In the course of the impugned proceedings the courts held nine hearings, including seven hearings at first instance, during which they heard submissions of the parties, the expert psychologists and witnesses, including P.G.’s parents and the applicant’s former partner. The appellate court also heard the child.

In addition, the courts examined the documents produced in the course of the proceedings and submitted by the parties which included, inter alia : the above-mentioned expert report of 20 July 2016; decisions issued by the Polish and Swedish authorities in the course of previous legal proceedings concerning the family situation of the applicant, P.G. and O.H.; a written report on O.H. issued by his Polish school; and photos submitted by the parties.

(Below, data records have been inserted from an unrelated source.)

O 0.589 10.38 9.658
In 4.898 7.372 9.841
O 0.333 2.483 10.047
O 9.246 3.684 10.191
In 8.575 8.55 10.198
O 10.637 12.515 10.156
O 6.288 8.914 10.264
O 3.194 2.241 10.385
O 4.588 5.425 10.411
In 12.316 8.939 10.358
In 9.554 1.544 10.478
O 11.401 5.525 10.481
O 5.407 0.147 10.621
O 3.364 10.853 10.581
O 8.556 10.647 10.672
Zn 6.93 11.908 11.037
O 0.599 7.356 11.098
In 9.185 5.54 11.396
O 6.146 2.633 11.499
Zn 4.919 9.908 11.454
O 3.885 8.232 11.637
O 0.291 12.401 11.63
In 1.646 2.885 11.717
O 8.373 0.257 11.802
O 10.975 2.243 11.854
O 9.267 7.673 11.937
Zn 2.109 11.605 11.853
O 11.369 9.902 12.013
In 9.85 11.561 12.029
In 4.42 1.455 12.061
In 5.59 4.549 12.055
Zn 1.929 8.24 12.191
O 7.286 5.704 12.251
In 12.426 5.893 12.277
Zn 12.166 0.864 12.464
O 6.07 10.987 12.576
O 0.888 4.493 12.818
O 3.218 12.826 12.892
O 3.461 3.219 12.962

A periodic cell (In48O95Zn24, charge +2), relaxed in HSE06:
167
Lattice="12.9793 0 0 0 12.9793 0 0 0 12.9793" pbc="T T T"
O 1.44 9.982 0.009
O 10.508 5.188 0.054
O 3.324 3.019 0.182
O 0.611 1.739 0.38
Zn 10.225 3.282 0.375
In 12.617 10.971 0.449
In 7.625 1.294 0.491
In 10.337 8.622 0.543
O 11.077 12.428 0.542
O 4.734 5.548 0.646
In 4.33 7.644 0.621
O 5.666 0.839 0.695
O 2.272 6.996 0.74
O 8.353 3.155 0.767
O 12.038 7.235 0.795
O 9.016 10.455 0.777
Zn 7.648 6.749 0.86
Zn 7.167 9.938 0.875
In 2.709 4.855 1.131
In 4.91 11.927 1.136
O 6.297 8.197 1.157
Zn 2.04 0.599 1.338
O 4.021 9.887 1.27
In 0.278 3.118 1.924
Zn 0.672 7.18 1.909
O 9.258 7.399 1.932
O 11.427 9.868 1.941
O 0.94 11.944 1.942
O 8.705 0.52 2.103
O 11.215 3.712 2.13
In 2.166 10.239 2.076
In 10.749 5.861 2.203
In 9.867 11.752 2.273
Zn 7.736 3.686 2.498
O 0.978 5.088 2.477
O 3.846 0.005 2.624
O 7.292 5.612 2.564
O 6.441 10.777 2.643
O 2.032 2.099 2.695
In 4.254 2.12 2.751
In 5.286 5.596 2.842
O 4.064 7.344 2.93
O 6.317 2.293 3.048
O 3.78 4.218 2.969
In 5.141 9.17 3.002
O 1.122 8.773 3.091
Zn 12.929 12.822 3.412
O 12.109 6.951 3.497
O 12.559 1.797 3.575
In 11.994 9.062 3.739
O 11.378 11.788 3.792
In 7.742 1.014 3.918
In 8.381 7.189 3.948
In 10.793 2.803 4.039
O 3.435 10.257 3.973
O 9.684 5.565 4.103
O 8.707 2.955 4.152
O 8.681 11.96 4.217
Zn 3.111 12.361 4.221
Zn 2.619 8.079 4.268
O 6.537 8.29 4.31
In 0.44 5.602 4.459
In 7.497 10.275 4.509
O 9.214 9.047 4.703
In 1.409 2.118 4.803
O 3.684 2.063 4.884
O 5.703 4.929 4.86
O 1.273 12.932 4.863
O 11.941 4.215 5.093
Zn 7.626 4.423 5.28
In 3.819 4.093 5.4
O 1.708 4.199 5.387
In 10.359 12.254 5.475
O 1.386 7.14 5.615
O 11.937 9.385 5.75
O 10.57 1.328 5.789
O 3.961 8.177 5.771
O 7.688 6.359 5.879
In 5.64 6.887 5.926
O 7.599 0.87 6.012
In 10.41 5.189 6.07
In 4.005 10.255 6.089
O 6.191 10.706 6.095
O 3.514 12.318 6.122
Zn 4.172 1.217 6.53
Zn 0.439 8.606 6.696
In 10.047 9.12 6.666
In 1.422 12.136 6.808
O 0.738 2.203 6.939
O 8.797 4.008 6.912
O 4.122 5.575 6.885
O 10.22 7.033 6.945
O 1.846 10.062 6.943
Zn 2.818 7.008 6.992
Zn 6.619 12.498 6.973
O 9.828 11.196 7.097
Zn 12.005 1.398 7.225
In 9 1.954 7.15
Zn 0.736 4.247 7.211
O 3.482 2.813 7.502
Zn 8.076 7.036 7.645
O 12.523 12.523 7.624
O 11.855 4.794 7.813
O 5.28 0.627 7.936
O 5.976 7.569 7.899
O 8.378 8.979 8.021
In 6.389 9.667 8.143
O 4.355 10.384 8.183
O 0.137 7.712 8.42
O 10.711 1.997 8.54
O 6.248 3.671 8.604
In 1.939 2.059 8.748
In 4.159 4.388 8.655
O 1.929 4.855 8.682
In 11.288 6.689 8.684
O 7.001 11.584 8.695
O 2.149 12.901 8.694
Zn 8.002 4.455 8.834
O 8.204 1.047 8.93
O 2.985 7.714 8.865
In 9.048 11.731 8.909
In 2.443 9.719 8.984
In 4.16 12.298 9.164
O 8.58 6.321 9.395
Zn 1.405 6.536 9.424
O 10.619 8.567 9.394
In 6.255 1.794 9.462
In 11.518 3.612 9.613
O 0.615 10.369 9.716
In 12.726 12.276 9.658
In 4.909 7.404 9.797
O 0.324 2.555 10.057
O 9.271 3.707 10.185
In 8.586 8.541 10.207
O 6.294 8.918 10.235
O 10.62 12.486 10.156
O 4.653 5.458 10.356
In 12.332 8.942 10.408
In 9.561 1.544 10.47
O 3.116 2.211 10.488
O 11.406 5.551 10.469
O 5.419 0.167 10.608
O 3.379 10.85 10.569
O 8.556 10.638 10.667
O 0.604 7.36 11.108
Zn 6.94 11.937 11.066
In 9.236 5.575 11.371
Zn 4.921 9.891 11.447
O 6.056 2.676 11.451
O 3.897 8.211 11.631
O 0.288 12.419 11.648
O 8.394 0.247 11.806
In 1.581 2.823 11.789
Zn 2.113 11.591 11.847
O 10.935 2.214 11.874
In 5.693 4.607 11.977
O 9.258 7.696 11.968
O 11.382 9.909 12.045
In 9.845 11.533 12.023
In 4.405 1.459 12.08
O 7.359 5.711 12.248
Zn 1.943 8.238 12.205
In 12.435 5.876 12.27
Zn 12.115 0.848 12.505
O 6.063 10.973 12.566
O 0.898 4.498 12.8
O 3.206 12.806 12.91

A periodic cell (In48O95Zn24), relaxed in r2SCAN:
167
Lattice="12.9793 0 0 0 12.9793 0 0 0 12.9793" pbc="T T T"
O 10.543 5.143 0.051
In 7.447 1.591 0.266
O 0.526 1.817 0.435
Zn 10.363 3.239 0.417
In 12.571 11.014 0.449
In 4.285 7.641 0.567
In 10.288 8.641 0.567
O 10.949 12.519 0.562
In 2.525 5.062 0.744
O 4.618 5.606 0.694
O 2.121 7.145 0.654
O 12.024 7.257 0.743
Zn 7.612 6.733 0.831
Zn 7.149 9.938 0.796
O 9.003 10.459 0.789
O 5.39 1.329 0.918
O 6.319 8.195 1.046
O 8.56 3.096 1.082
O 4.003 9.651 1.142
Zn 2.062 0.594 1.308
O 7.738 0.125 1.774
O 11.518 9.8 1.84
In 5.652 12.331 1.758
O 9.253 7.324 1.933
Zn 0.605 7.555 1.875
O 0.799 12.055 1.87
In 0.437 3.125 1.99
O 11.358 3.715 2.137
In 2.343 10.529 2.054
In 10.837 5.872 2.162
In 9.668 12.063 2.232
O 3.511 12.348 2.154
O 1.246 5.003 2.467
O 2.349 2.114 2.586
O 7.104 5.726 2.581
Zn 8.165 4.071 2.685
O 6.465 10.578 2.671
In 4.496 2.362 2.792
In 5.09 5.239 2.835
In 5.138 8.988 2.926
O 4.006 7.162 2.971
O 1.175 9.028 3.074
O 9.787 1 3.419
O 12.204 7.017 3.409
Zn 12.923 12.74 3.491
O 5.506 0.561 3.626
O 12.814 1.784 3.578
In 12.039 9.388 3.748
In 7.626 0.91 3.875
O 9.548 5.264 3.895
In 8.288 7.064 3.899
O 11.395 11.629 3.875
In 10.94 2.625 3.971
O 3.606 10.152 3.971
O 8.572 11.788 4.051
Zn 3.589 12.502 4.084
O 7.586 2.988 4.171
Zn 2.638 8.153 4.234
In 0.48 5.662 4.39
O 6.485 8.229 4.367
In 7.485 10.139 4.545
O 9.201 8.882 4.639
In 1.563 2.081 4.78
O 1.428 12.906 4.778
O 3.714 2.23 4.923
O 11.919 4.262 5.004
O 5.386 5.005 4.969
In 10.106 12.541 5.301
O 1.669 4.242 5.393
Zn 7.278 4.33 5.484
O 1.425 7.173 5.597
O 3.927 8.188 5.847
O 12.004 9.29 5.77
O 10.738 1.531 5.896
In 3.707 4.147 5.867
O 7.637 6.245 5.866
O 8.065 0.576 6.026
In 10.303 5.099 5.986
In 5.582 6.914 5.96
O 3.655 12.344 6.015
In 4.076 10.267 6.075
O 6.269 10.687 6.186
Zn 4.302 1.215 6.449
In 10.083 9.122 6.53
Zn 0.503 8.596 6.726
In 1.522 12.152 6.723
O 0.813 2.225 6.909
O 8.712 3.982 6.941
O 10.137 6.984 6.858
O 9.902 11.223 6.927
O 1.894 10.077 6.968
Zn 6.81 12.491 7.028
Zn 2.789 7.086 7.053
In 9.114 1.966 7.229
Zn 0.585 4.254 7.171
O 4.095 5.674 7.243
Zn 12.104 1.398 7.262
O 3.6 2.825 7.52
Zn 8.082 7.072 7.603
O 12.644 12.548 7.617
O 11.729 4.708 7.802
O 5.417 0.647 7.859
O 6.057 7.59 7.903
O 8.457 9.097 7.99
In 6.406 9.674 8.208
O 4.375 10.399 8.226
O 0.031 7.69 8.408
O 2.318 12.924 8.595
O 10.805 1.906 8.651
In 1.993 2.04 8.681
O 1.76 4.818 8.707
In 11.152 6.641 8.656
O 6.163 3.821 8.783
In 9.136 11.27 8.831
O 7.057 11.603 8.806
O 8.125 1.225 8.907
Zn 7.982 4.47 8.865
O 2.92 7.782 8.927
In 3.994 4.356 8.972
In 2.46 9.819 9.056
In 4.275 12.325 9.145
O 8.669 6.323 9.354
Zn 1.337 6.554 9.405
O 10.545 8.552 9.433
In 6.239 1.88 9.454
In 12.603 12.333 9.638
In 11.567 3.543 9.723
O 0.592 10.439 9.732
In 4.878 7.51 9.86
O 0.384 2.342 10.054
O 10.505 12.371 10.079
O 3.369 2.539 10.236
O 9.247 3.692 10.186
O 6.417 8.846 10.247
In 8.524 8.428 10.289
In 9.524 1.469 10.427
O 11.404 5.526 10.448
In 12.299 8.968 10.364
O 5.446 0.249 10.623
O 4.517 5.602 10.55
O 8.515 10.541 10.746
O 3.354 11.029 10.654
Zn 6.933 11.889 11.045
O 0.61 7.438 11.088
In 9.202 5.476 11.417
O 6.271 2.649 11.606
O 3.856 8.392 11.603
O 0.065 12.459 11.644
Zn 1.956 11.84 11.733
O 8.345 0.294 11.788
O 10.94 2.263 11.788
In 1.65 2.632 11.758
In 4.423 1.549 12.029
O 11.342 9.924 12.025
In 9.791 11.537 12.034
In 5.521 4.565 12.06
O 9.197 7.586 12.055
Zn 4.51 10.217 12.093
In 12.437 5.931 12.213
Zn 1.903 8.451 12.154
O 7.313 5.54 12.316
O 2.632 0.583 12.357
Zn 12.054 0.911 12.577
O 0.862 4.476 12.555
O 6.025 11.239 12.733
O 3.452 3.395 12.777
O 1.497 10.205 12.917

A periodic cell (In48O95Zn24), relaxed in HSE06:
167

On 27 October 2017 the Szczecin Court of Appeal ( Sąd Apelacyjny ) dismissed the applicant’s complaint concerning the excessive length of the proceedings. It held that the specific circumstances of the case had required special diligence on the part of the courts which had dealt with the complex subject matter of the case. The courts had also examined procedural applications submitted by the parties, for example those for evidence and the applicant’s request for the exclusion of a judge, which had led to the suspension of the examination of the matter between February and April 2016.

The applicant complains in essence of the unfavourable outcome and excessive length of the Hague Convention proceedings. He invokes Article 6 of the Convention.

QUESTIONS TO THE PARTIES

1. Has there been a violation of the applicant’s right to respect for his family life, contrary to Article 8 of the Convention?

2. In particular:

(a) Is the interpretation of the notions of “psychological harm” and “intolerable situation” within the meaning of Article 13 (b) of the Hague Convention as it was applied by the domestic courts in the case at hand compatible with the procedural requirements of Article 8 of the Convention?

(b) Is the dismissal of the applicant’s Hague Convention request compatible with the procedural requirements of Article 8 of the Convention, in so far as the impugned Hague Convention proceedings lasted over 2 years?